━━━━━ READING TEXT ━━━━━
360pan suite is a plug-in suite for Windows and macOS designed to deliver up to third order ambisonics mixes for immersive audio: audio from all directions, intended for headphone reproduction, that stays where it is even when you turn your head.
You can do all your panning, distancing and even mixing from within the video window of your DAW (Reaper or Pro Tools HD/Ultimate). There is no need to have any plug-in interfaces open while working.
Look around and listen to your immersive mix while you are making it, instant preview. Buy the headtracker now
The 360pan plug-in suite enables you to deliver ambisonics audio, b-format AmbiX audio to be precise.
There are a lot of names for the type video that the 360pan suite can deliver this spatial (or localized, immersive, 3D) audio for:
to name the most common.
These type videos require a soundtrack that can turn when the head of the viewer with VR goggles, head-mounted-device (HMD) on, or his phone, is turned.
There are a number of playback platforms for 360 VR videos.
to name a couple.
All of these chose Ambisonics as the technology that allows for the interactively turning audio mix. This means that audio-post folks need to produce ambisonics mixes. Ambisonics mixes are in a format called b-format, which consist of four channels (for first order, nine channels for second order and sixteen channels for third order). B-format comes in two channel orders: AmbiX or FuMa.
YouTube requires AmbiX b-format ambisonics soundtracks, so this is what 360pan delivers.
Facebook requires 2nd order ambisonics, 360pan suite delivers this.
360pan enables you to pan mono, stereo or four channel input files into ambisonics, using pucks that move on top of the (Pro Tools HD/Ultimate) video window.
Gain, distance and reverb width, along with the puck itself will show up in the (Pro Tools HD/Ultimate) video window when a panner is inserted and ‘show puck’ and ‘show overlay’ are switched on. The three sliders appear when you click the three slider icon that shows when you hover the mouse over a puck in the video window.
It is possible to use the 360reverb in a traditional way using sends and busses, however it is designed to be used in a more clever way:
mono or stereo sources are converted up to ambisonics, while giving it a left-right, up-down, and distance position in the ambisonics bus. A panner is inserted on each sound source track to do this. So panners get mono or stereo (or even 4channels) of input and output ambisonics.
Each 360reverb creates a private ambisonics input, kind of a backdoor, only accessible by the 360pan instances. Each 360reverb shows up as a send destination in each 360panner. This ties the 360pan’s to the reverb in such away that you can adjust distance and reverb-width per panned source. This goes for an unlimited amount of sources even if there is only a single 360reverb in your project (which is the most usual setup).
Besides all this the usual main input of the reverb still functions (also simultaneously with the private input).
Turn position blur up to create sound-objects that should appear bigger than a point-source. The panning position will then be their center, and they will become larger in the mix.
If position blur is turned all the way up, the audio is mono and will not move at all when the listener turns his head. You can use this to mix voice-overs or (mono) music that shouldn’t move.
Pan stereo music hard left and hard right and open up position blur halfway to create a head-locked effect in an ambisonics mix, That does not require separate head-locked tracks.
360monitor scoops video frames out of the video window and sends them into a browser style drag-n-pan screen while decoding the ambisonics mix to binaural for headphones, (or 5.0) for speaker playback, so you can look around and listen to your immersive mix while you are making it.
━━━━━
PROBLEM →
According to the text on the 360pan suite, how many channels does b-format have for third order ambisonics?
━━━━━ RECORDS PROVIDED ━━━━━
N 2.201 6.516 12.946
N -0.168 10.025 12.933
N 4.565 10.06 12.922
N -4.411 10.328 12.936
Si 10.478 0.235 13.03
Si 7.716 1.372 13.032
Si 1.538 2.209 13.021
Si 3.902 4.019 13.018
Si 1.145 5.157 13.021
Si 8.118 6.006 13.021
Si -2.685 7.83 13.024
Si 7.723 8.963 13.019
Si 1.518 9.839 13.002
N 8.77 0.002 13.195
N 2.196 3.8 13.178
N 8.767 7.597 13.177
H 4.17 1.82 13.63
H 9.501 2.69 13.629
H -0.499 3.095 13.624
H -2.415 5.627 13.63
H 2.998 6.388 13.577
H 6.072 6.883 13.623
H -3.657 10.284 13.622
H -0.523 10.678 13.631
H 4.4 9.454 13.715
H 1.773 7.866 14.119
N 10.918 1.139 14.428
N 6.722 1.304 14.43
N 2.1 1.383 14.428
N 4.331 4.933 14.417
N 0.15 5.108 14.429
N 8.679 5.178 14.427
N -2.27 8.738 14.43
N 1.856 8.843 14.436
N 6.731 8.899 14.434
H 1.793 0.432 14.57
H 11.895 1.355 14.556
H 6.072 2.051 14.616
H 8.366 4.231 14.579
H 5.304 5.147 14.574
H -0.5 5.87 14.562
H -1.298 8.923 14.628
H 6.159 9.697 14.667
H 10.495 0.805 15.283
H 7.152 0.942 15.269
H 2.053 1.919 15.282
H 3.86 4.675 15.272
H 0.657 4.92 15.283
H 8.659 5.718 15.28
H -2.75 8.447 15.269
H 7.204 8.553 15.258
B 2.921 8.971 15.545
H 3.527 10.004 15.577
B 1.061 9.079 15.749
H 3.51 7.955 15.786
H 0.581 10.171 15.867
H 0.432 8.131 16.126
H 2.093 9.096 16.597

A slab (B2H49N69Si45), relaxed in r2SCAN+rVV10 with the first 60 atoms held:
165
Lattice="13.1581 0 0 -6.5791 11.3953 0 0 0 25" pbc="T T F"
H 10.907 0.976 6
H 6.859 1.361 6
H 1.971 1.461 6
H 4.328 4.775 6
H 0.28 5.159 6
H 8.55 5.26 6
H -2.251 8.573 6
H 6.859 8.958 6
H 1.971 9.058 6
H 4.546 1.866 6.36
H -0.657 2.727 6.36
H 9.268 3.005 6.359
H -2.033 5.664 6.36
H 5.922 6.525 6.36
H 2.69 6.803 6.359
H 4.546 9.463 6.36
H -0.657 10.323 6.36
H -3.89 10.602 6.359
N 8.772 0 7.197
Si 10.487 0.212 7.197
Si 7.731 1.378 7.197
Si 1.52 2.207 7.197
N -0.203 2.392 7.197
N 4.609 2.426 7.197
N 8.752 2.779 7.197
N 2.193 3.798 7.197
Si 3.908 4.011 7.197
Si 1.152 5.177 7.197
Si 8.099 6.006 7.197
N -1.97 6.225 7.197
N 6.376 6.19 7.197
N 2.173 6.577 7.197
N -4.386 7.597 7.197
Si -2.672 7.809 7.197
Si 7.731 8.975 7.197
Si 1.52 9.804 7.197
N -0.203 9.989 7.197
N 4.609 10.023 7.197
N -4.406 10.375 7.197
N 4.386 0 8.649
N 10.985 1.02 8.649
N 1.97 1.372 8.649
N 6.782 1.406 8.649
Si 5.059 1.591 8.649
Si -1.152 2.42 8.649
Si 9.251 3.586 8.649
N -2.193 3.798 8.649
N 4.406 4.818 8.649
N 0.203 5.205 8.649
N 8.549 5.171 8.649
Si -1.52 5.39 8.649
Si 5.427 6.218 8.649
Si 2.672 7.384 8.649
N 4.386 7.597 8.649
N -2.173 8.617 8.649
N 1.97 8.969 8.649
N 6.782 9.003 8.649
Si 5.059 9.188 8.649
Si -1.152 10.017 8.649
Si -3.908 11.183 8.649
Si 10.491 0.203 10.103
Si 7.738 1.391 10.104
Si 1.504 2.208 10.102
N -0.221 2.392 10.096
N 4.618 2.413 10.095
N 8.761 2.792 10.095
N 2.192 3.799 10.13
Si 3.914 3.997 10.101
Si 1.158 5.188 10.102
Si 8.086 6.006 10.102
N -1.961 6.212 10.095
N 6.361 6.189 10.094
N 2.181 6.592 10.095
N -4.386 7.596 10.127
Si -2.666 7.797 10.102
Si 7.74 8.986 10.101
Si 1.505 9.804 10.102
N -0.219 9.986 10.096
N 4.614 10.01 10.095
N -4.4 10.39 10.094
N 2.191 11.393 10.134
N 4.382 0.002 11.644
N 10.981 1.007 11.558
N 1.951 1.379 11.556
N 6.797 1.419 11.558
Si 5.078 1.586 11.557
Si -1.166 2.41 11.558
Si 9.247 3.602 11.557
N -2.192 3.802 11.65
N 4.408 4.802 11.555
N 0.218 5.227 11.559
N 8.531 5.175 11.556
Si -1.505 5.39 11.559
Si 5.42 6.202 11.555
Si 2.677 7.397 11.551
N 4.391 7.596 11.647
N -2.174 8.601 11.556
N 1.95 8.97 11.567
N 6.797 9.011 11.554
Si 5.08 9.184 11.551
Si -1.173 10.007 11.553
Si -3.916 11.202 11.555
N -0.156 2.425 12.936
N 4.567 2.453 12.935
N 8.752 2.726 12.936
N 6.422 6.214 12.938
N -2.014 6.26 12.939
N 2.199 6.517 12.946
N -0.168 10.023 12.934
N 4.566 10.061 12.921
N -4.412 10.328 12.937
Si 10.477 0.236 13.03
Si 7.716 1.372 13.032
Si 1.538 2.209 13.021
Si 3.901 4.019 13.019
Si 1.144 5.157 13.021
Si 8.118 6.006 13.021
Si -2.685 7.83 13.024
Si 7.723 8.962 13.02
Si 1.519 9.839 13.002
N 8.77 0.002 13.196
N 2.195 3.8 13.179
N 8.767 7.597 13.178
H 4.172 1.821 13.631
H 9.498 2.693 13.63
H -0.501 3.093 13.625
H -2.413 5.628 13.631
H 2.995 6.392 13.579
H 6.071 6.88 13.624
H -3.659 10.286 13.623
H -0.525 10.674 13.633
H 4.404 9.456 13.716
H 1.761 7.868 14.127
N 10.917 1.139 14.429
N 6.723 1.305 14.431
N 2.1 1.383 14.428
N 4.331 4.932 14.418
N 0.15 5.108 14.43
N 8.679 5.179 14.428
N -2.271 8.738 14.431
N 1.854 8.845 14.44
N 6.731 8.899 14.435
H 1.792 0.433 14.573
H 11.895 1.352 14.561
H 6.074 2.052 14.619
H 8.364 4.233 14.584
H 5.304 5.144 14.577
H -0.498 5.87 14.567
H -1.299 8.917 14.636
H 6.162 9.698 14.671
H 10.491 0.805 15.282
H 7.149 0.936 15.268
H 2.056 1.921 15.282
H 3.857 4.676 15.272
H 0.656 4.913 15.283
H 8.663 5.721 15.28
H -2.758 8.45 15.268
H 7.202 8.548 15.257
B 2.924 8.966 15.544
H 3.543 9.992 15.571
H 3.501 7.943 15.789
B 1.067 9.098 15.753
H 0.602 10.196 15.867
H 0.425 8.16 16.138
H 2.101 9.106 16.598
━━━━━
TASK OUTPUT →
Sixteen channels.